Duncan Epping · Nov 23, 2016 ·

Two weeks ago I tweeted about All-Flash HCI taking over fast, maybe I should have said All-Flash vSAN as I am not sure every vendor is seeing the same trend. Reason for it being of course is the price of flash dropping while capacity goes up. At the same time with vSAN 6.5 we introduced “all-flash for everyone” by dropping the “all-flash” license option down to vSAN Standard.
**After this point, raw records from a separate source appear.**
Y 7.292 23.239 15.665
Y 12.152 23.239 15.665
N 0 23.292 15.661
N 4.866 23.29 15.661
N 9.717 23.29 15.661
Y 0 20.798 15.872
N 2.431 20.823 15.87
Y 4.861 20.8 15.871
N 7.292 20.836 15.868
Y 9.723 20.8 15.871
N 12.152 20.823 15.87
N 0 18.391 16.075
Y 2.431 18.368 16.077
N 4.862 18.39 16.076
Y 7.292 18.367 16.077
N 9.721 18.39 16.076
Y 12.153 18.368 16.077
Y 0 15.937 16.283
N 2.43 15.944 16.282
Y 4.861 15.938 16.283
N 7.292 15.945 16.282
Y 9.722 15.938 16.283
N 12.153 15.944 16.282
Y 7.292 24.844 8.312
Y 2.425 24.878 8.331
Y 12.158 24.878 8.331
Y 0 22.561 8.432
Y 4.853 22.563 8.439
Y 9.731 22.563 8.439
N 0 24.83 8.371
N 4.868 24.842 8.37
N 9.716 24.842 8.37
N 2.431 22.601 8.488
N 7.292 22.594 8.49
N 12.152 22.601 8.488
Y 2.43 20.142 8.645
Y 7.292 20.144 8.644
Y 12.153 20.142 8.645
N 0 20.137 8.693
N 4.861 20.14 8.691
N 9.722 20.14 8.691
Y 0 17.732 8.845
Y 4.861 17.733 8.845
Y 9.722 17.733 8.845
N 2.431 17.74 8.889
N 7.292 17.74 8.89
N 12.153 17.74 8.889
N 0 15.303 9.096
Y 2.431 15.311 9.05
N 4.862 15.303 9.095
Y 7.292 15.312 9.05
N 9.722 15.303 9.095
Y 12.153 15.311 9.05
Y 0 12.89 9.258
N 2.431 12.879 9.302
Y 4.861 12.89 9.258
N 7.292 12.876 9.303
Y 9.722 12.89 9.258
N 12.152 12.879 9.302
N 0 10.439 9.516
N 4.864 10.436 9.514
N 9.719 10.436 9.514
Y 2.431 10.465 9.468
Y 7.292 10.466 9.468
Y 12.152 10.465 9.468
N 2.431 8.042 9.725
N 7.292 8.018 9.727
N 12.152 8.042 9.725
Y 0 8.056 9.681
Y 4.863 8.053 9.682
Y 9.721 8.053 9.682
Cs 7.292 28.771 9.811
N 0 5.578 9.931
Y 2.426 5.624 9.872
N 4.867 5.567 9.927
Y 7.292 5.603 9.864
N 9.717 5.567 9.927
Y 12.157 5.624 9.872
Y 0 3.323 10.138
Y 4.829 3.317 10.161
N 7.292 3.259 10.167
Y 9.754 3.317 10.161
N 2.422 3.362 10.188
N 12.162 3.362 10.188
N 2.427 25.134 10.6
N 12.157 25.134 10.6
Y 0 25.165 10.613
Y 4.855 25.183 10.623
N 7.292 25.188 10.58
Y 9.728 25.183 10.623
N 0 22.809 10.821
Y 2.43 22.774 10.843
N 4.863 22.811 10.814
Y 7.292 22.776 10.842
N 9.72 22.811 10.814
Y 12.153 22.774 10.843
Y 0 20.365 11.023
N 2.431 20.371 10.997
Y 4.861 20.365 11.024
N 7.292 20.378 10.997
Y 9.722 20.365 11.024
N 12.153 20.371 10.997
N 0 17.945 11.206
Y 2.431 17.939 11.228
N 4.862 17.945 11.204
Y 7.292 17.939 11.228
N 9.722 17.945 11.204
Y 12.153 17.939 11.228
Y 0 15.518 11.431
N 2.431 15.516 11.406
Y 4.861 15.519 11.431
N 7.292 15.516 11.406
Y 9.722 15.519 11.431
N 12.153 15.516 11.406
N 0 13.08 11.617
Y 2.431 13.093 11.638
N 4.861 13.081 11.617
Y 7.292 13.093 11.637
N 9.722 13.081 11.617
Y 12.153 13.093 11.638
N 2.43 10.648 11.826
N 7.292 10.646 11.826
N 12.153 10.648 11.826
Y 0 10.67 11.85
Y 4.861 10.669 11.85
Y 9.723 10.669 11.85
N 0 13.516 16.515
Y 2.431 13.515 16.489
N 4.862 13.515 16.516
Y 7.292 13.515 16.489
N 9.722 13.515 16.516
Y 12.152 13.515 16.489
Y 0 11.096 16.696
N 2.431 11.088 16.718
Y 4.862 11.094 16.696
N 7.292 11.083 16.72
Y 9.722 11.094 16.696
N 12.153 11.088 16.718
N 0 8.659 16.929
Y 2.431 8.671 16.899
N 4.862 8.663 16.93
Y 7.292 8.667 16.905
N 9.721 8.663 16.93
Y 12.153 8.671 16.899
N 2.425 6.228 17.108
N 7.292 6.21 17.122
N 12.158 6.228 17.108
Y 0 6.261 17.08
Y 4.859 6.26 17.079
Y 9.724 6.26 17.079
Y 2.428 3.845 17.296
Y 12.155 3.845 17.296
N 0 3.855 17.345
N 4.859 3.913 17.328
Y 7.292 3.851 17.309
N 9.725 3.913 17.328
N 4.865 25.655 17.735
N 9.718 25.655 17.735
Y 2.47 25.719 17.766
Y 7.292 25.731 17.777
Y 12.113 25.719 17.766
N 0 25.767 17.761
N 7.292 23.445 17.999
N 2.424 23.457 18.002
N 12.159 23.457 18.002
Y 0 23.437 18.063
Y 4.871 23.412 18.056
Y 9.712 23.412 18.056
Cs 0 0.215 18.223
N 0 21.003 18.199
Y 2.429 20.987 18.244
N 4.86 20.977 18.201
Y 7.292 20.982 18.243
N 9.724 20.977 18.201
Y 12.154 20.987 18.244
N 2.427 18.585 18.407
N 7.292 18.581 18.406
N 12.156 18.585 18.407
Y 0 18.57 18.452
Y 4.861 18.57 18.451
Y 9.723 18.57 18.451
N 4.861 16.148 18.616
N 9.722 16.148 18.616
N 0 16.153 18.615
Y 2.431 16.143 18.659
Y 7.292 16.144 18.659
Y 12.153 16.143 18.659
N 2.431 13.728 18.827
N 7.292 13.723 18.827
N 12.153 13.728 18.827
Y 0 13.723 18.871
Y 4.861 13.723 18.871
Y 9.722 13.723 18.871
N 0 11.293 19.035
N 4.864 11.288 19.037
N 9.719 11.288 19.037
Y 2.432 11.304 19.077
Y 7.292 11.303 19.078
Y 12.152 11.304 19.077
N 2.432 8.894 19.234
N 7.292 8.866 19.238
N 12.152 8.894 19.234
Y 0 8.9 19.278
Y 4.863 8.892 19.28
Y 9.72 8.892 19.28
N 0 6.444 19.436
N 4.864 6.426 19.441
N 9.72 6.426 19.441
Y 2.426 6.484 19.48
Y 7.292 6.452 19.494
Y 12.158 6.484 19.48
N 7.292 4.086 19.598
Y 0 4.191 19.612
N 2.418 4.202 19.55
Y 4.814 4.17 19.584
Y 9.769 4.17 19.584
N 12.166 4.202 19.55
Cs 7.292 1.085 20.54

I love getting these emails about huge vSAN environments… this week alone 900TB and 2PB raw capacity in a single all-flash vSAN cluster

— Duncan Epping (@DuncanYB) November 10, 2016

So the question naturally came, can you share what these customers are deploying and using, I shared those later via tweets, but I figured it would make sense to share it here as well. When it comes to vSAN there are two layers of flash used, one for capacity and the other for caching (write buffer to be more precise). For the write buffer I am starting to see a trend, the 800GB and 1600 NVMe devices are becoming more and more popular. Also the write-intensive SAS connected SSDs are often used. I guess it largely depends on the budget which you pick, needless to say but NVMe has my preference when budget allows for it.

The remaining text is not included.